⬤ Bitcoin made a run at the $90,600 resistance level before backing off, leaving the short-term direction uncertain. The move up came without testing lower support levels that many traders were eyeing. Right now, the weekly open around $87,800 looks shaky, which means BTC could easily drift back down to test that area again before the week's out. Price is hovering just under resistance as the market tries to figure out its next move.
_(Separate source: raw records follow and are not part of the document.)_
Relaxed structures: NiCuSn6

Films of NiCuSn6 were cut with (10-10) or (11-20) faces. Each has the bulk's composition, and bare surfaces. The in-plane lattice was held at the bulk's, and all atoms relaxed.

The (10-10) surface of NiCuSn6 (R-3), 8.9 Å film, relaxed in PBEsol:
40
Lattice="16.2608 0 0 0 6.1876 0 0 0 20.5948" pbc="T T F"
Sn 1.88 6.072 6.603
Sn 12.367 0.684 6.673
Sn 4.588 4.095 6.747
Sn 6.764 1.584 6.816
Sn 10.508 4.351 6.787
Sn 15.208 6.183 7.156
Sn 7.67 4.291 7.944
Sn 14.564 3.07 8.006
Sn 9.587 1.28 8.09
Cu 0.755 1.903 8.126
Ni 5.672 5.91 8.1
Sn 3.792 1.591 8.157
Ni 11.852 2.615 8.225
Sn 1.837 4.277 8.978
Cu 13.44 0.937 9.24
Sn 12.04 4.872 9.365
Sn 4.865 4.262 9.928
Sn 6.922 0.857 9.994
Sn 15.037 5.293 10.133
Ni 0 3.094 10.297
Cu 8.13 3.094 10.297
Sn 1.224 0.894 10.462
Sn 9.339 5.331 10.601
Sn 11.396 1.926 10.667
Sn 4.221 1.315 11.23
Cu 2.82 5.251 11.355
Sn 14.424 1.91 11.617
Ni 4.409 3.572 12.37
Sn 12.469 4.597 12.438
Ni 10.589 0.278 12.495
Cu 15.506 4.285 12.469
Sn 6.674 4.908 12.504
Sn 1.697 3.117 12.589
Sn 8.59 1.896 12.65
Sn 1.053 0.005 13.439
Sn 5.752 1.837 13.808
Sn 11.672 2.093 13.848
Sn 9.496 4.603 13.779
Sn 3.894 5.503 13.922
Sn 14.381 0.116 13.992

The (11-20) surface of NiCuSn6 (R-3), 9.3 Å film, relaxed in PBEsol:
24
Lattice="8.9682 -0.0024 0 -0.4281 6.4775 0 0 0 21.6973" pbc="T T F"
Sn 0.583 5.151 6.785
Sn 2.995 1.352 6.893
Cu 0.407 2.317 7.443
Sn 6.991 3.383 7.551
Ni 4.492 3.327 7.759
Sn 4.661 5.824 8.279
Sn 7.982 0.303 8.476
Sn 2.214 3.54 8.857
Sn 2.121 0.026 9.509
Sn 5.102 2.294 9.919
Sn 7.739 4.132 10.361
Ni 0 0 10.849
Cu 4.484 -0.001 10.849
Sn 0.801 2.343 11.336
Sn 3.438 4.181 11.778
Sn 6.419 6.449 12.188
Sn 6.326 2.935 12.84
Sn 0.559 6.172 13.221
Sn 3.879 0.651 13.418
Ni 4.048 3.148 13.939
Sn 1.549 3.092 14.146
Cu 8.133 4.158 14.254
Sn 5.545 5.123 14.804
Sn 7.957 1.325 14.912

The (11-20) surface of NiCuSn6 (R-3), 9.3 Å film, relaxed in r2SCAN:
24
Lattice="9.0335 0.0006 0 -0.429 6.5233 0 0 0 21.6973" pbc="T T F"
Sn 0.489 5.102 6.66
Sn 3.057 1.302 6.861
Cu 0.367 2.193 7.437
Sn 7.05 3.355 7.638
Ni 4.533 3.33 7.756
Sn 4.685 5.847 8.279
Sn 8.031 0.154 8.453
Sn 2.199 3.546 8.691
Sn 1.657 6.438 9.428
Sn 5.094 2.322 9.941
Sn 7.731 4.137 10.509
Ni 0 0 10.849
Cu 4.517 0 10.849
Sn 0.874 2.387 11.188
Sn 3.51 4.202 11.756
Sn 6.947 0.086 12.269
Sn 6.405 2.978 13.007
Sn 0.574 6.37 13.244
Sn 3.919 0.677 13.418
Ni 4.072 3.194 13.941
Sn 1.554 3.169 14.059
Cu 8.238 4.331 14.26
Sn 5.547 5.222 14.837
Sn 8.115 1.421 15.037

⬤ The setup offers different plays depending on how Bitcoin handles $90,600. If BTC pops above that level to grab liquidity and then reverses, short positions could make sense after a clean 15-minute structure break, targeting a return to the weaker low near $87,800. But if Bitcoin actually reclaims $90,600 on the 4-hour chart and holds it, there's potential for continuation up toward the next resistance around $93,500. There's also liquidity sitting below $87,490 that could set up long entries if price sweeps down and bounces.
⬤ The downside risk is real, especially if Bitcoin loses the higher-timeframe support around $86,900. A break below that could trigger continuation shorts down to the $85,000 zone, which serves as a lower support area. The whole setup reflects typical holiday trading—thin volume and choppy price action that makes clean moves harder to catch. That's why reduced risk makes sense until normal market participation comes back.
⬤ What happens around $90,600 matters because it'll likely decide whether Bitcoin pushes higher or enters another pullback. With liquidity stacked above resistance and below support, price discovery should stay active as traders test these zones and reassess where things stand heading into the new year.